§ **Exercise instructions**:
If a line in the records below holds the string "shear", count it, and state only the final count.

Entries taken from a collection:
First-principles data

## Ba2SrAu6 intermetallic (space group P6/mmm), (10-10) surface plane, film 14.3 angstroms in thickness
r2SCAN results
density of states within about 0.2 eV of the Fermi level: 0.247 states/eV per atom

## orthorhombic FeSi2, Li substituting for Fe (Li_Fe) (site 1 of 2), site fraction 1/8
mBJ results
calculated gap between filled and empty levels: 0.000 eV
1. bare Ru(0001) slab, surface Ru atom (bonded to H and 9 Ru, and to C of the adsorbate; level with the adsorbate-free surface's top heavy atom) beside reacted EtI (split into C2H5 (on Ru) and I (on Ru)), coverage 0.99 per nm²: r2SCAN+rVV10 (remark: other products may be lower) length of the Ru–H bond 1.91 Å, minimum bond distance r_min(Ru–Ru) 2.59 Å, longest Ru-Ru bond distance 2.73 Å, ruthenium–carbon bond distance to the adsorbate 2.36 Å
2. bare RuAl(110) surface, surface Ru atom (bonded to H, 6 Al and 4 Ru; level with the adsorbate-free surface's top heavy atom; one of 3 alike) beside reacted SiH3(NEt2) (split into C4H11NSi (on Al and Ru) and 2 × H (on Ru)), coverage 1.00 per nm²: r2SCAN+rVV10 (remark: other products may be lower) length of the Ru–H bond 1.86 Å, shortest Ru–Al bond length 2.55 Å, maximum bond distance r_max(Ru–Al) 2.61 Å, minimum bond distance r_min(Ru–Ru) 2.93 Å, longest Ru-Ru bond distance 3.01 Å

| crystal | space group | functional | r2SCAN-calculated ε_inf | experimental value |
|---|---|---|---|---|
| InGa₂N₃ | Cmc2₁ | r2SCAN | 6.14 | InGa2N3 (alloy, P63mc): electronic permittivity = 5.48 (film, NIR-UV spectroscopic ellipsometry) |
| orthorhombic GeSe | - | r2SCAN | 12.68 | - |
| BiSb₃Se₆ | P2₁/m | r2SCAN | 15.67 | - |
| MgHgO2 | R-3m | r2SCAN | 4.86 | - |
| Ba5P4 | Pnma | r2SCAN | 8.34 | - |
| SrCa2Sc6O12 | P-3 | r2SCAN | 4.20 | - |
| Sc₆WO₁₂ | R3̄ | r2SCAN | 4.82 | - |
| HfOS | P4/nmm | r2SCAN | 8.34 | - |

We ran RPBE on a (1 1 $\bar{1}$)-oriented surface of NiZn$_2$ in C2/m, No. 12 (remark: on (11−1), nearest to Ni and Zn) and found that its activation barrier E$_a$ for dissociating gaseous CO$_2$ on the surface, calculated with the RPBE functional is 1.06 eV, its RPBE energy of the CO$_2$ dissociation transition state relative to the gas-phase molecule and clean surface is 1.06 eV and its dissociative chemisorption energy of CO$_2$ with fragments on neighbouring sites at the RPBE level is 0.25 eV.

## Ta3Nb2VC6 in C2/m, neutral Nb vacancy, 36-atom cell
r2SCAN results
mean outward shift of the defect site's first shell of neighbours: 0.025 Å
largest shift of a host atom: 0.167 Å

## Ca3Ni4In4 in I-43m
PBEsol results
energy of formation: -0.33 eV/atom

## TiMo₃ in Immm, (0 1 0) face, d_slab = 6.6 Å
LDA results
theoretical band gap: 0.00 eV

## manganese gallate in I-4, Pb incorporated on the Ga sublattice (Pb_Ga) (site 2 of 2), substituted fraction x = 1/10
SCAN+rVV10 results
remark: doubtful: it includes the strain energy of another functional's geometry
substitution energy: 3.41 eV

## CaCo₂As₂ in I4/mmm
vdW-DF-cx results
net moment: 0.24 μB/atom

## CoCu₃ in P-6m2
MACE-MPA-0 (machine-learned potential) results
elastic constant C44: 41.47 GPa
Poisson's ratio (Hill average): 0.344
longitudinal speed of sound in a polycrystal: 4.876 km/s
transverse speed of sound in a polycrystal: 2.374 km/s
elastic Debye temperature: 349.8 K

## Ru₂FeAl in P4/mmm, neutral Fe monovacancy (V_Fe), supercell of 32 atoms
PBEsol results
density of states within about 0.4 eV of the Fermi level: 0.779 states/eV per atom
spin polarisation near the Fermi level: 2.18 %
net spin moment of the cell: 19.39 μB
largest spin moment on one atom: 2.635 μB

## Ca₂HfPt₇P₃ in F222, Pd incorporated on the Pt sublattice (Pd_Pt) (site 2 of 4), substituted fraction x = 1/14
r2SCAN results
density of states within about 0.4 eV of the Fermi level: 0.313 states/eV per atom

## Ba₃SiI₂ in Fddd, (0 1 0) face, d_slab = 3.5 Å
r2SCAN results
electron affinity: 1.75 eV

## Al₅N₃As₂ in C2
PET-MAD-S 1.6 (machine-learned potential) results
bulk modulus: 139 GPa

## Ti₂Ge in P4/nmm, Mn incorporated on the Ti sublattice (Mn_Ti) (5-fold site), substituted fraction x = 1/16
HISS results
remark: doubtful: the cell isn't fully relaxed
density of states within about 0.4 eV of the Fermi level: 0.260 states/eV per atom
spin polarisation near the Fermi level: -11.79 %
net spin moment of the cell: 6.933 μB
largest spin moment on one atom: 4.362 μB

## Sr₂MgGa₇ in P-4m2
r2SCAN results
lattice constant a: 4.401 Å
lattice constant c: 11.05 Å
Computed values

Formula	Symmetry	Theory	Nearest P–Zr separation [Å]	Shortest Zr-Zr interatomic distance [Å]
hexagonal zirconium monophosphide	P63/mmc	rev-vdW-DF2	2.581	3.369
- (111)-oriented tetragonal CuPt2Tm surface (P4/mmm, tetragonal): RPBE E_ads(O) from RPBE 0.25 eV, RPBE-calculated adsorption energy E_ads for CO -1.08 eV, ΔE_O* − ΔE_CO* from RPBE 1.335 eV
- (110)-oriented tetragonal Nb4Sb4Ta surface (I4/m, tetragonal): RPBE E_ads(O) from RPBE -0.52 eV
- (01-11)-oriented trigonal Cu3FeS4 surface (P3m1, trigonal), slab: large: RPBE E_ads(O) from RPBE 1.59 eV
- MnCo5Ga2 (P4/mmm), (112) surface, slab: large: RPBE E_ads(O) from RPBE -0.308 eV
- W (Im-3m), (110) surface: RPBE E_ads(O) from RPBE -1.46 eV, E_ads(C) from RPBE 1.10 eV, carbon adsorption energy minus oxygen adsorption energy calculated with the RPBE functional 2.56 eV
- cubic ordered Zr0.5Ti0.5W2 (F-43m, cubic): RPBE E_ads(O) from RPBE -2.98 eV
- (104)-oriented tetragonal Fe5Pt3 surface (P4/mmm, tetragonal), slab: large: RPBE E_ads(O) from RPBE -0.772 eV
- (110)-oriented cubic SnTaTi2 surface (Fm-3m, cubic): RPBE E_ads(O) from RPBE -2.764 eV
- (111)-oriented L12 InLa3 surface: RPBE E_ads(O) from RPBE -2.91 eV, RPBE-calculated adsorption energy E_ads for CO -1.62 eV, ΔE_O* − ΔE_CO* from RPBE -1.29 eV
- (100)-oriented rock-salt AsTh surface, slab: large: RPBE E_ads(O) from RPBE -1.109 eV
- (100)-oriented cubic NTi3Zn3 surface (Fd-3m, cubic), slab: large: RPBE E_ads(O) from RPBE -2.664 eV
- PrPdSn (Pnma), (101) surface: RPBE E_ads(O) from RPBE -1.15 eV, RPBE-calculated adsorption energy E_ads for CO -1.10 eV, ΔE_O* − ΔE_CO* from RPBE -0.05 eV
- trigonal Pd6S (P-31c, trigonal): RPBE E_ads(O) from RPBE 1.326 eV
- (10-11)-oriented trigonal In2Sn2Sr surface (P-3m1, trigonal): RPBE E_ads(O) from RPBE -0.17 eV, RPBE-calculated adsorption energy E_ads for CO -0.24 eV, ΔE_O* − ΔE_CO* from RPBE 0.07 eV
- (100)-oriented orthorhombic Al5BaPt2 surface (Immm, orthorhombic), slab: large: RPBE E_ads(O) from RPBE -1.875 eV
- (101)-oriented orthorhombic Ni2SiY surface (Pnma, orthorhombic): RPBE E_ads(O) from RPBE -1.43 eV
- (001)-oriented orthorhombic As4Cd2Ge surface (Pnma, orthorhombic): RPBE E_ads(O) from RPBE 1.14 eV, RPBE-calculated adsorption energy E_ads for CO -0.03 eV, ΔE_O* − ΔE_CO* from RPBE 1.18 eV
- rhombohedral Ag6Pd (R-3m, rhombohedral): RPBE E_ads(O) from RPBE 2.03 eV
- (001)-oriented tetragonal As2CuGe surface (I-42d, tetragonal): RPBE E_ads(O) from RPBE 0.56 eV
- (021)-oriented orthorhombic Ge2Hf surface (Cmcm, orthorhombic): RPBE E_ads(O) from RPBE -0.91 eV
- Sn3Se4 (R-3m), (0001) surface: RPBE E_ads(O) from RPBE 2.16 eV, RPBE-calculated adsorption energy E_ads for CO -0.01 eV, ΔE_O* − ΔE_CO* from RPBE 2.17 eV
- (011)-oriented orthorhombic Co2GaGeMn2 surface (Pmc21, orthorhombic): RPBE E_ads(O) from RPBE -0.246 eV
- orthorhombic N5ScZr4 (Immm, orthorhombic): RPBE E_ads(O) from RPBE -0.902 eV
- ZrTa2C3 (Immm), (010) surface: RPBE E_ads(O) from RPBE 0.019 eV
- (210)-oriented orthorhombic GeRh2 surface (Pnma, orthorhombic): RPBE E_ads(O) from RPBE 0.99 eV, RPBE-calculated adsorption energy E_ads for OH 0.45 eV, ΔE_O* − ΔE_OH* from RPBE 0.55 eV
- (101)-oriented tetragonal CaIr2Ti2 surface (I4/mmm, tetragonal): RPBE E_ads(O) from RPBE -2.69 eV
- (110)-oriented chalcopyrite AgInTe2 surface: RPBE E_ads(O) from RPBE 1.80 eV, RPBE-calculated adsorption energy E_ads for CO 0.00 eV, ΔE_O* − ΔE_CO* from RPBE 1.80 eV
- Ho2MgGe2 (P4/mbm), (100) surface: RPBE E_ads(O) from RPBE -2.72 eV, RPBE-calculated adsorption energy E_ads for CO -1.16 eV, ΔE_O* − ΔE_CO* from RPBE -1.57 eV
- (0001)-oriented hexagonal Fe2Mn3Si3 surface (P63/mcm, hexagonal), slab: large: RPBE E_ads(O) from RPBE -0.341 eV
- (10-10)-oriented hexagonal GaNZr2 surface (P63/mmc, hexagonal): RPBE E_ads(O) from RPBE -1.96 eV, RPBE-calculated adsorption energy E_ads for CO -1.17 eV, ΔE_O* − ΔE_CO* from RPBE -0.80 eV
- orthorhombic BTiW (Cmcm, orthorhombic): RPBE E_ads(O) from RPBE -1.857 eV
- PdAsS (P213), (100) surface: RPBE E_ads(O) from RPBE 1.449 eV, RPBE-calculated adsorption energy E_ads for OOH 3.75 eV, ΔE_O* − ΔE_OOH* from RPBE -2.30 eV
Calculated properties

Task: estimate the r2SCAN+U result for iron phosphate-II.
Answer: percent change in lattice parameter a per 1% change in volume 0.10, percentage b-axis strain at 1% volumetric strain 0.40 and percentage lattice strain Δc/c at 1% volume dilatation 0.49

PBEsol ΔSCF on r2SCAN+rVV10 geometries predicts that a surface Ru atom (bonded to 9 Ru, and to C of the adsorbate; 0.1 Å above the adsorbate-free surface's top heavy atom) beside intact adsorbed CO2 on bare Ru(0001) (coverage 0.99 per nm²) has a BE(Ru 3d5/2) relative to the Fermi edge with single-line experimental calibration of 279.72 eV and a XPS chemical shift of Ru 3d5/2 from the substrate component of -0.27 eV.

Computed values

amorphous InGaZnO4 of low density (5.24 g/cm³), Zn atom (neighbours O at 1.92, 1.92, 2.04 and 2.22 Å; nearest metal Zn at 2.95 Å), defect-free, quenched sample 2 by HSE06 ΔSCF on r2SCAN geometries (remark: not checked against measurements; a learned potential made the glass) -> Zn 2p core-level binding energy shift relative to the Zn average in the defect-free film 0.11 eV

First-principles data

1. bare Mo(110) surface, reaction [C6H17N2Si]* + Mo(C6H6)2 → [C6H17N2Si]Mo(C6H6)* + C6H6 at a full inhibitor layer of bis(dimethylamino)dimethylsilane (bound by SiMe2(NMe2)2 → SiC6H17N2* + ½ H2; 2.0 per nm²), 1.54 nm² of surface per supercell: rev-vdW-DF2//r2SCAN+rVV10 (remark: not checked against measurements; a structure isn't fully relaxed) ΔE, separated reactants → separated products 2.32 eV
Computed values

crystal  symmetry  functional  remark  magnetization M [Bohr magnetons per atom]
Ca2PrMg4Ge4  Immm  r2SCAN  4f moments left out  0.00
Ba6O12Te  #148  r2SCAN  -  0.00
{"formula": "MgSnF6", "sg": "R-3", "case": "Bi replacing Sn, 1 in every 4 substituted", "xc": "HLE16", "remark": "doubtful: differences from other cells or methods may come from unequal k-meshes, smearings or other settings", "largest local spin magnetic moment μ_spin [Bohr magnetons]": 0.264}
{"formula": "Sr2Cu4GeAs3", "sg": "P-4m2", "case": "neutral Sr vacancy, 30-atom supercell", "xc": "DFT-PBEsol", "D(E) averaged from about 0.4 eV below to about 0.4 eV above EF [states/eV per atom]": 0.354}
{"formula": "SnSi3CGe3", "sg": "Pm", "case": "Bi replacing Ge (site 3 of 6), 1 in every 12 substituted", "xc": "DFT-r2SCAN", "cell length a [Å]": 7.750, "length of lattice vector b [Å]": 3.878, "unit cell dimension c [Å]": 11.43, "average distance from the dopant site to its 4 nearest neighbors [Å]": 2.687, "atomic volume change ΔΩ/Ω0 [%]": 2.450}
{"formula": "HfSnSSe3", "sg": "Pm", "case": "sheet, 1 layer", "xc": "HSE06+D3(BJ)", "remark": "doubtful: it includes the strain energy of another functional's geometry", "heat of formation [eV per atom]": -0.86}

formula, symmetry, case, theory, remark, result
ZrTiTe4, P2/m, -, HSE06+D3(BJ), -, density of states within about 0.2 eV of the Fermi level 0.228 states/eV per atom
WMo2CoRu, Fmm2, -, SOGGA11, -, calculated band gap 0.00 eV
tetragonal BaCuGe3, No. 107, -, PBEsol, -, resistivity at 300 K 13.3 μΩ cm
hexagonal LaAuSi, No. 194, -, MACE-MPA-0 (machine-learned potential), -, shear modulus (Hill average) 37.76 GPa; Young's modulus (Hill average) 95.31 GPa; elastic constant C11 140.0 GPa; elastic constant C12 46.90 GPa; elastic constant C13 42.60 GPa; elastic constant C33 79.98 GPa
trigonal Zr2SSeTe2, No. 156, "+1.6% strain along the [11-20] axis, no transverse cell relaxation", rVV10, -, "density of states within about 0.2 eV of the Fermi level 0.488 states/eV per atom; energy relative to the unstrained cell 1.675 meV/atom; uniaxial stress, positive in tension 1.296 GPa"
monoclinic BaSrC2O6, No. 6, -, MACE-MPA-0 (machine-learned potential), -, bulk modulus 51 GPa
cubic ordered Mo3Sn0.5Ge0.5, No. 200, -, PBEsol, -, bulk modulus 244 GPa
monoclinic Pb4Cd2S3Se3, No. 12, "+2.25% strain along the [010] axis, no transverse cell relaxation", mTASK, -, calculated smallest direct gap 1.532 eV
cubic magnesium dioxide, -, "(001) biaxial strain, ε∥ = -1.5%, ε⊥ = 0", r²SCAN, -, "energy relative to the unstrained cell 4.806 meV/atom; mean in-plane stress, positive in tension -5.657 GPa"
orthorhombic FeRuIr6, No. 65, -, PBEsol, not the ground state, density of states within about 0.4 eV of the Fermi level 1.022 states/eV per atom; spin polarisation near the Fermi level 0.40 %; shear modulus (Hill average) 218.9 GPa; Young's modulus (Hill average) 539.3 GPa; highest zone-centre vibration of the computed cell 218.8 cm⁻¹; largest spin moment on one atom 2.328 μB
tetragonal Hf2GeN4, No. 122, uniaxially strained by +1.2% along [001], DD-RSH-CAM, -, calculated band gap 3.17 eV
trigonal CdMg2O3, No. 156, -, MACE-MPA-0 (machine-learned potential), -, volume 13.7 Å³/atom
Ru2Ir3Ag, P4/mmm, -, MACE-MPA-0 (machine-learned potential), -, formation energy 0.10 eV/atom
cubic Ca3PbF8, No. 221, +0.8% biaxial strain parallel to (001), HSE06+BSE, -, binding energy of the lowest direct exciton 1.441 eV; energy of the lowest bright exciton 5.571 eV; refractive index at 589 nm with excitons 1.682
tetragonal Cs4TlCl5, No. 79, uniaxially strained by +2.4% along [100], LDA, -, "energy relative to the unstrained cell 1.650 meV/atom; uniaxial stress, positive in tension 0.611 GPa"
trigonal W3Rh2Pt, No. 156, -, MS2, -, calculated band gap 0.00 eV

§ **Your response**:
2